→ **EXERCISE DETAILS**
In the data below, find the line that contains "TiTaIr₂Co₄ (Pmm2), neutral" and the line that contains "V2W3CN4 (P3m1), neutral". Copy both, plus every line between them, exactly.

++++ AVAILABLE DATA ++++

YScAsTe (112̄0) surface (R3m), 6.0 Å thin film; DFT (PBEsol); electron work function: 3.53 eV
La₂Cu₅Au (Amm2); PET-OMat-S (machine-learned potential); cell volume per atom: 19.7 Å^3/atom
ordered Ge₁.₅Si₁.₅N₄ (P3), neutral nitrogen vacancy (site 6 of 8), 28-site supercell; LAK; calculated width of the largest electronic gap close to EF: 2.777 eV; calculated energy separation between the highest filled and lowest empty states: 0.000 eV
ordered Hf₀.₈Zr₀.₂Fe (P4/mmm); TM (remark: doubtful: it includes the strain energy of another functional's geometry); E_f: -0.31 eV per atom
TiTaIr₂Co₄ (Pmm2), neutral iridium antisite on the titanium site, 32-site supercell; DFT (PBEsol); electronic density of states near the Fermi level (within about 0.4 eV): 1.018 states/eV per atom
Ti₃MoIr (Cmcm); DFT (PBEsol); lowest q = 0 optical phonon frequency ν_opt (minus sign if imaginary): 101.2 1/cm
Ta₂Co₆B (111) surface (Fm3̄m), 8.5 Å thin film; DFT (PBEsol); electron work function: 5.23 eV
MgH₆Cu₃O₆Cl₂ (P3̄m1), substitutional fluorine impurity at the oxygen site, 1 of 18 replaced; N12 (remark: doubtful: it includes the strain energy of another functional's geometry); energy of substitution: -0.64 eV
SrBe₂PAs (I4mm); SevenNet-l3i5 (machine-learned potential); lowest q = 0 optical phonon frequency ν_opt (minus sign if imaginary): 84.67 1/cm
Au3O4 (P21/c), (001) surface, 8.1 Å film; r2SCAN meta-GGA; calculated energy band gap: 0.00 eV
Cd₂ZnTe₃ (010) surface (Cc), 20.2 Å thin film; PET-OMat-S+D3(BJ) (machine-learned potential); surface energy: 0.40 J/m2
ZrIrIn₅ (P4/mmm), neutral iridium vacancy, 28-atom supercell, referenced to the pure elements; r2SCAN-L (remark: doubtful: it includes the strain energy of another functional's geometry); energy of formation: 1.03 eV
MgV2O6 (C2/c), (001) surface, 10.8 Å film; r2SCAN meta-GGA; IP: 8.56 eV
Hf₅Si₃ (P6₃/mcm), substitutional germanium impurity at the silicon site, 1 of 18 replaced; r2SCAN meta-GGA; electronic density of states near the Fermi level (within about 0.4 eV): 0.449 states/eV per atom
ordered Zn₀.₅Cd₀.₅Ac₂O₄ (Cmmm); r2SCAN meta-GGA; cell volume per atom: 15.8 Å^3/atom
V2W3CN4 (P3m1), neutral V-on-W antisite (site 3 of 3), 40-atom cell, from the pure elements; DFT (PBEsol); energy of formation: -2.57 eV
Sb₂AsS₂ (C2/m), substitutional lead impurity at the arsenic site, 1 of 6 replaced; MACE-MPA-0+D3(BJ) (machine-learned potential); energy of substitution: 0.48 eV
ScInZnSe₃ (110) surface (Cmcm), 3.7 Å thin film; r2SCAN meta-GGA; IP: 5.11 eV
Ba₂IrO₄ (100) surface (I4/mmm), 8.0 Å thin film; HSE06 hybrid DFT; electron work function: 3.49 eV
Ga4PAsSb2 (R3m), neutral As-on-Ga antisite (next to 3 P and 1 Sb), 32-atom cell, from the pure elements; SCAN+rVV10 (remark: doubtful: it includes the strain energy of another functional's geometry); energy of formation: 1.70 eV
CsSrTeF (P4/nmm); DFT-LDA; C44: 12.71 GPa; maximum phonon frequency at Γ (simulation cell): 251.5 1/cm; Voigt-Reuss-Hill Poisson ratio ν_VRH: 0.306; longitudinal sound velocity vl (polycrystalline): 3.250 km s⁻¹; aggregate shear-wave velocity VS: 1.720 km s⁻¹; θD from the mean sound velocity: 186.9 K
Sn₃PtS₄Se₄ (Pm), substitutional aluminum impurity at the tin site (next to 3 S and 3 Se), 1 of 6 replaced; rVV10; energy of substitution: -0.73 eV
ZrAu₂Al (Fm3̄m); WC (remark: doubtful); electronic density of states near the Fermi level (within about 0.2 eV): 0.340 states/eV per atom
VGaO3 (Cmcm), (010) surface, 12.1 Å film; DFT (PBEsol) (remark: not the ground state); electron work function: 3.41 eV
MgIrCoAl (F4̄3m); r2SCAN meta-GGA (remark: doubtful: it includes the strain energy of another functional's geometry); E_f: -0.49 eV per atom
BiNbO₄ (P1̄), substitutional gadolinium impurity at the niobium site (site 2 of 2), 1 of 4 replaced; LC-ωPBE; calculated energy separation between the highest filled and lowest empty states: 7.888 eV; total spin magnetic moment of the cell: 7 Bohr magnetons; highest spin magnetic moment among all atomic sites: 6.816 Bohr magnetons
SnTiO3 (P21/m); r2SCAN+rVV10; E_f: -2.55 eV per atom
ordered NbAs₀.₂₅P₀.₇₅ (Pm), neutral phosphorus vacancy (site 1 of 6), 32-atom supercell, referenced to the pure elements; r2SCAN+D3(BJ); energy of formation: 4.61 eV
MoTe₂ (P6̄m2), 2D slab, 4L; LAK; electron affinity (EA): 3.76 eV [expt.: MoTe2 (P63/mmc): electron affinity = 4.14 eV (film, 5.6 nm, UPS valence edge combined with the Tauc gap)]
Li₂CaGe (Fm3̄m), neutral germanium vacancy, 64-site supercell; vdW-DF-cx; calculated width of the largest electronic gap close to EF: 0.508 eV; calculated energy separation between the highest filled and lowest empty states: 0.000 eV
CuBiSF2 (Cmcm); HSE06 hybrid DFT; cell volume per atom: 18.5 Å^3/atom
FeCo₂Ni (P3m1); r2SCAN meta-GGA; lattice constant a: 2.480 angstrom; c: 24.60 angstrom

++++

→ **THE COMPLETED TASK**
TiTaIr₂Co₄ (Pmm2), neutral iridium antisite on the titanium site, 32-site supercell; DFT (PBEsol); electronic density of states near the Fermi level (within about 0.4 eV): 1.018 states/eV per atom
Ti₃MoIr (Cmcm); DFT (PBEsol); lowest q = 0 optical phonon frequency ν_opt (minus sign if imaginary): 101.2 1/cm
Ta₂Co₆B (111) surface (Fm3̄m), 8.5 Å thin film; DFT (PBEsol); electron work function: 5.23 eV
MgH₆Cu₃O₆Cl₂ (P3̄m1), substitutional fluorine impurity at the oxygen site, 1 of 18 replaced; N12 (remark: doubtful: it includes the strain energy of another functional's geometry); energy of substitution: -0.64 eV
SrBe₂PAs (I4mm); SevenNet-l3i5 (machine-learned potential); lowest q = 0 optical phonon frequency ν_opt (minus sign if imaginary): 84.67 1/cm
Au3O4 (P21/c), (001) surface, 8.1 Å film; r2SCAN meta-GGA; calculated energy band gap: 0.00 eV
Cd₂ZnTe₃ (010) surface (Cc), 20.2 Å thin film; PET-OMat-S+D3(BJ) (machine-learned potential); surface energy: 0.40 J/m2
ZrIrIn₅ (P4/mmm), neutral iridium vacancy, 28-atom supercell, referenced to the pure elements; r2SCAN-L (remark: doubtful: it includes the strain energy of another functional's geometry); energy of formation: 1.03 eV
MgV2O6 (C2/c), (001) surface, 10.8 Å film; r2SCAN meta-GGA; IP: 8.56 eV
Hf₅Si₃ (P6₃/mcm), substitutional germanium impurity at the silicon site, 1 of 18 replaced; r2SCAN meta-GGA; electronic density of states near the Fermi level (within about 0.4 eV): 0.449 states/eV per atom
ordered Zn₀.₅Cd₀.₅Ac₂O₄ (Cmmm); r2SCAN meta-GGA; cell volume per atom: 15.8 Å^3/atom
V2W3CN4 (P3m1), neutral V-on-W antisite (site 3 of 3), 40-atom cell, from the pure elements; DFT (PBEsol); energy of formation: -2.57 eV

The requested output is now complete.